Abstract
Deterministic Numerical Weather Prediction (NWP) models are the
state-of-the-science models to provide reliable weather forecasts that
provide indispensable actionable data to society. However, each NWP
model run carry uncertainty caused by errors in initial conditions and
assumptions in the model. As a result, probabilistic forecasts can be
used to quantify and even correct the model bias. The Analog Ensemble
(AnEn) technique uses a historical dataset of past deterministic
forecasts and their associated observations to generate an ensemble of
future outcomes.
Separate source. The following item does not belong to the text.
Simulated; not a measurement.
{"formula": "Fe(N2H5)2(SO4)2", "space_group": "P-1", "property": "lattice thermal conductivity", "of": {"temperature_K": 600}, "method": {"name": "the phonons' Boltzmann equation with three-phonon, four-phonon and isotope scattering but none by spins, and wave-like tunnelling between branches, on forces from r²SCAN+U+rVV10", "program": "The DFT code, phono3py 4.13 and FourPhonon 1.3, with our own scripts for the force constants", "known_error": "In our tests near 300 K, some in PBEsol, crystals that were too anharmonic for this method or had imaginary modes came out at 0.3 to 4 times the measured value."}, "notes": ["The forces are those of the antiferromagnetic state that was calculated, at 0 K. Heat that the spins carry is left out, and so is their scattering of phonons. That scattering would lower the lattice's part, above all where the spins are disordered. In our test at 300 K, MnF₂, MnO and MnTe, and NiO and Fe₂O₃ with a U, came out at 0.7 to 1.4 times their measured conductivities, but Cr₂O₃ at 3.4 times.", "An element's sites are numbered in the order in which the structure lists them.", "Wavevectors q are in the reciprocal axes of the conventional cell.", "The remaining notes are on the crystal's structure and ground state.", "In our tests on oxides, the gap in r²SCAN with a U missed measured ones by 0.5 eV on average, and was about as often too wide as too narrow.", "r²SCAN+U+rVV10 can choose the wrong magnetic order, or give one to a crystal that really has none."], "caution": "Some of these results are doubtful; see the notes after them.", "structure": {"cell": {"a": 5.353, "b": 5.735, "c": 7.339, "alpha": 93.1, "beta": 105.19, "gamma": 99.14}, "sites": [["Fe", "1a", 0, 0, 0], ["N", "2i", 0.0661, 0.8288, 0.2617], ["N", "2i", 0.2573, 0.6737, 0.2873], ["H", "2i", 0.1053, 0.274, 0.7304], ["H", "2i", 0.1271, 0.9434, 0.3826], ["H", "2i", 0.2064, 0.5451, 0.1752], ["H", "2i", 0.2751, 0.5969, 0.4144], ["H", "2i", 0.4351, 0.7776, 0.2903], ["S", "2i", 0.3656, 0.7455, 0.7799], ["O", "2i", 0.178, 0.7244, 0.8984], ["O", "2i", 0.3052, 0.5267, 0.6477], ["O", "2i", 0.3411, 0.9534, 0.6708], ["O", "2i", 0.3618, 0.2338, 0.095]], "relaxed_in": "r²SCAN+U+rVV10 (U = 2.5 eV on Fe)", "starting_structure": "a measured one from the Crystallography Open Database"}, "values": {"conductivity_W_per_m_K": null}, "ground_state": {"method": "r²SCAN+U+rVV10", "program": "dft", "energy_above_hull_meV_per_atom": 88, "magnetic_order": "antiferromagnetic"}, "notes_on_the_results": {"notes": ["Those differ slightly, which adds to the error of any difference between the runs, and can by itself fail a check.", "The conductivity isn't settled, since the calculation gives its phonons a mean width of 38.2% of their frequencies, counting none as over 100%, which is too wide for the method, whose limit is 8%. That width may be the method's error, since the crystal has stiff bonds, with phonons up to 3465 cm⁻¹, and where such bonds swing, as in a molecular ion, this method can overstate four-phonon scattering. Without four-phonon scattering, whose calculated rates are unsure once they are so high, the mean width would be 7.2%. The fitted force constants give no imaginary phonon.", "Much of the heat would pass by tunnelling between modes, which this method overestimates in a crystal of weakly bound layers, chains or molecules. The solution itself came to 1.90 W/(m K), as a mean over directions. That and the figures below may be far off, and count as no values. In our tests, crystals that were too anharmonic mostly came out at 0.4 to 0.9 times their measured conductivities, but CuI at 4 times. The force constants were fitted to the forces in 70 randomly displaced supercells, with Born charges found by perturbation theory with PBEsol+U, on the crystal as relaxed in that, with a U of 3.5 eV on Fe.", "By direction, the solution came to 1.86 W/(m K) along a, 1.76 along b and 1.82 along c, and its principal values are 1.27, 1.83 and 2.58. The lowest lies 38° from b. The lowest isn't settled, since much of it is tunnelling between modes, which this method overestimates across weakly bound layers or chains. The middle principal value, 1.83, may be too high, since 88% of it is tunnelling between modes, which this method overestimates across weakly bound chains or molecules.", "The heat capacity is 3.20 MJ/(m³ K). In displacements as large as classical thermal motion's, the cubic forces are 20% of the harmonic ones. The strongest bonds set that figure, which says little of a loosely held atom. Over all the modes, most of which carry little heat, the phonons' widths are on average 38.2% of their frequencies, and would be 7.2% without four-phonon scattering. Four-phonon collisions make 59% of the scattering of those that carry the heat.", "Half of the heat is carried by phonons below 53 cm⁻¹, and nine tenths below 216, in a spectrum that reaches 3465 and whose widest gap runs from 1673 to 3073. Half is carried by free paths of over 2.5 nm, in modes that hold 0.45% of the heat capacity. Half is carried by phonons that are faster than 2.9 km/s, and half by those that live longer than 0.77 ps. These medians follow whichever modes still carry the heat, so more scattering can raise them.", "By frequency, in steps of 100 cm⁻¹ from zero, the shares of the heat are 80, 9, 3, 2, 1, 0 and 1%, with 4% above 700. By branch, counted from the lowest at each wavevector, the first 6 carry 32, 27, 18, 3, 2 and 1%, and the other 69 together 16%.", "These are the 8 modes with the largest shares of the heat on this mesh of 245 wavevectors, each with its number of equivalent wavevectors, its frequency, speed and lifetime, and their joint share: branch 3 at q = (1/7, 0, 0), ×2, 59 cm⁻¹, 5.8 km/s, 1.2 ps, 4.9%; branch 3 at q = (0, 1/7, 0), ×2, 42 cm⁻¹, 5.0 km/s, 1.7 ps, 4.4%; branch 2 at q = (0, 0, 1/5), ×2, 22 cm⁻¹, 2.1 km/s, 7.2 ps, 4.0%; branch 1 at q = (0, 0, 1/5), ×2, 16 cm⁻¹, 2.8 km/s, 4.1 ps, 3.9%; branch 1 at q = (1/7, −1/7, 0), ×2, 30 cm⁻¹, 2.9 km/s, 4.2 ps, 3.9%; branch 1 at q = (1/7, 0, 0), ×2, 27 cm⁻¹, 2.9 km/s, 3.6 ps, 3.6%; branch 3 at q = (0, 0, 1/5), ×2, 53 cm⁻¹, 4.9 km/s, 0.80 ps, 2.3%; branch 1 at q = (1/7, 0, 1/5), ×2, 42 cm⁻¹, 3.7 km/s, 1.8 ps, 2.2%. The modes nearest Γ also stand for the longer waves that the mesh misses, so their shares, and those of the lowest frequencies, depend on the mesh. The four-phonon rates are sampled at random, so the lifetime and share of a mode that is scattered mostly that way can be far off.", "It would be 31% higher without four-phonon scattering, the same with one isotope of each element, and the same by relaxation times. Tunnelling between modes gives 87% of it, or 1.6 W/(m K), which is left out of the shares of the heat above. Our own correction for the longest sound waves, which phono3py's mesh samples poorly, gives 3% of the conductivity. In grains of 100 nm, whose walls scatter every phonon, it is 1.88 W/(m K), or 99% as much. That includes 1.6 W/(m K) of tunnelling, which was calculated again with the walls' scattering added to the modes' widths. Of the heat in those grains, tunnelling aside, half is carried below 55 cm⁻¹ and nine tenths below 238, and the lowest three branches carry 77%. Tunnelling isn't calculated again for the mean values without four-phonon scattering and with one isotope of each element, but is held at 1.6 W/(m K).", "By the fitted force constants, the lowest optical mode at Γ is 71 cm⁻¹, with 67% of its kinetic energy on O (25% on O4 and 25% on O1), 17% on S and 13% on N; and the lowest mode of the waves that double the cell, at q = (0, 0, 1/2), is 32 cm⁻¹, moving the atoms mostly along b, with 41% of its kinetic energy on O (14% on O4 and 12% on O1), 22% on Fe, 20% on S and 14% on N. Under 40 cm⁻¹ the fit can be off by tens of cm⁻¹, and can hide a weak instability. A mode can be low because its atoms are heavy, so these shares needn't show which atom is held most loosely.", "At 600 K its phonons are strongly damped. Heat then also shifts their frequencies, which is left out, and can change the value by a third or more. The widths and the four-phonon share may be too high, and the conductivity too low, since the crystal has stiff bonds, with phonons up to 3465 cm⁻¹, and where such bonds swing, as in a molecular ion, this method can overstate four-phonon scattering. Hydrogen's zero-point motion is large, and its effect on the force constants is left out. In our test, r²SCAN gave LiH 1.5 times its measured conductivity, and NaH 3 times a pressed pellet's.", "A separate calculation of its harmonic spectrum, by frozen waves, found no imaginary mode at its own wavevectors."]}, "run_times": {"this_property": ["Drawing of randomly displaced supercells: 10 s on 4 vCPUs (AMD EPYC).", "r²SCAN+U+rVV10 single point, 72 runs (spin-polarised): from 45 s (150 atoms, 4 k-points) to 6.9 min (250 atoms, 4 k-points) on 16 vCPUs (AMD EPYC), summing to 2.4 h.", "r²SCAN+U+rVV10 single point, with its SCF unconverged, 2 runs (250 atoms, spin-polarised): 20 min (2 k-points) and 87 min (6 k-points) on 16 vCPUs (AMD EPYC).", "r²SCAN+U+rVV10 single point, 2 runs (250 atoms, spin-polarised): 26 min (2 k-points) and 73 min (6 k-points) on 32 vCPUs.", "PBEsol+U single point, 2 runs (50 atoms, 24 k-points, spin-polarised): 11 to 13 s each on 16 vCPUs (AMD EPYC).", "PBEsol+U search for the lowest filling of the orbitals (50 atoms, 8 k-points, spin-polarised, light settings): 29 s on 4 vCPUs (AMD EPYC).", "PBEsol+U relaxation, 2 runs (50 atoms, spin-polarised): 38 s (96 k-points, 2 steps) and 62 s (24 k-points, 13 steps) on 16 vCPUs (AMD EPYC).", "PBEsol+U single point with band energies, 2 runs (50 atoms, 96 k-points, spin-polarised): 28 s (bands at 29 k-points) and 66 s (bands at 117 k-points) on 16 vCPUs (AMD EPYC).", "PBEsol+U DFPT permittivity and Born charges with their ground state (50 atoms, 24 k-points, further k-points of its own for the field's response, spin-polarised): 2.3 min on 16 vCPUs (AMD EPYC).", "phono3py and FourPhonon, phonon Boltzmann transport with three-phonon scattering and randomly sampled four-phonon processes, after a fit of force constants to given forces (25 atoms, 245 three-phonon q-points): 28 min on 16 vCPUs (AMD EPYC).", "Together these used 130 vCPU-hours."]}}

be a known or workable etch. A star marks what is bound to the surface. Each gas is the one written molecule, though some would condense or form dimers, as those of Al and Ga do strongly. Plane-wave PAW DFT on slabs in the DFT code, with no zero-point terms. A learned potential proposed the structures, r²SCAN+rVV10 converged them, and any other method is a single point on those. This sort missed our check against the temperatures at which chlorosilanes begin to exchange Cl for F on fluoride powders, which tests only an order. Over 14 cases, the path's highest point over the free reagent in r²SCAN+rVV10 put 16 of 22 like pairs (73%) in the measured order, where the mark was 75% and chance gives 50%. No other reagent or sort of surface was tested. Si(CH₃)₄, which doesn't react, lay above SiCl₄ on 5 of the 5 fluorides that have both values, where the mark was 5 of 6. No single step's measured barrier was found. RPBE has no dispersion term, so can put a state that dispersion binds, as it does a large adsorbed molecule, far too high. The methods' agreement is therefore also counted without it. A search with twice the effort and another seed led DFT to a highest saddle or a product over 0.1 eV lower in 8 of 28 repeated cases (by up to 1.19 eV), and to another sort of outcome in 3. On bare oxides alone, it found a lower one in 4 of 7. Bound states in which the gas has reacted weren't searched for, so a largest rise can be too low. In 20 of 246 exchanges DFT happened on a deeper bound state that raises it by 0.1 to 0.6 eV (5 to 56% of the higher value)."], "members": [{"member": "CH₃", "note": "F* + Al(CH₃)₃ → CH₃* + AlF(CH₃)₂. Al goes to a terminal F of the same Zr atom. The Al–F bond is already made at the path's start, and its forming may have a barrier. In r²SCAN+rVV10 this path's own products lie 1.5 eV above the saddle. Its own record lists a doubt.", "r²SCAN+rVV10": 0.18, "HSE06-D3(BJ)": 0.18, "rev-vdW-DF2": 0.17, "RPBE": 0.22, "ωB97M-V": 0.12}, {"member": "Cl", "note": "F* + AlCl₃ → Cl* + AlFCl₂. Al goes to a terminal F of the same Zr atom. The Al–F bond is already made at the path's start, and its forming may have a barrier. In r²SCAN+rVV10 this path's own products lie 1.8 eV above the saddle.", "r²SCAN+rVV10": 0.06, "HSE06-D3(BJ)": 0.07, "rev-vdW-DF2": 0.06, "RPBE": 0.09, "ωB97M-V": 0.05}], "agreement": {"margin":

One of the main advantages of the AnEn technique, along
with other related statistical ensemble techniques, is that it is not
necessary to run multiple NWP runs by varying initial conditions or
model settings. However, all these techniques require access to the
entire historical dataset to generate analogs. Moreover, these
techniques require reading the dataset for every forecast which is
computationally expensive. In this work, the whole historical dataset is
replaced by a model that has the capability to learn the Probability
Density Function (PDF) of that dataset. Specifically, we utilize a
Conditional Variational Autoencoder (CVAE) deep generative machine
learning model in order to correct the wind speed forecasts of North
American Mesoscale (NAM) forecasting system. As a result, we feed the
values forecasted by the NWP model as a condition to our CVAE and
generate an ensemble used to correct the forecasted value in constant
time and with small memory usage. Initial results show that CVAE
probabilistic performance is comparable to AnEn while CVAE can be up to
25 and 2 times smaller in memory and runtime, respectively, for 5 years
of historical data.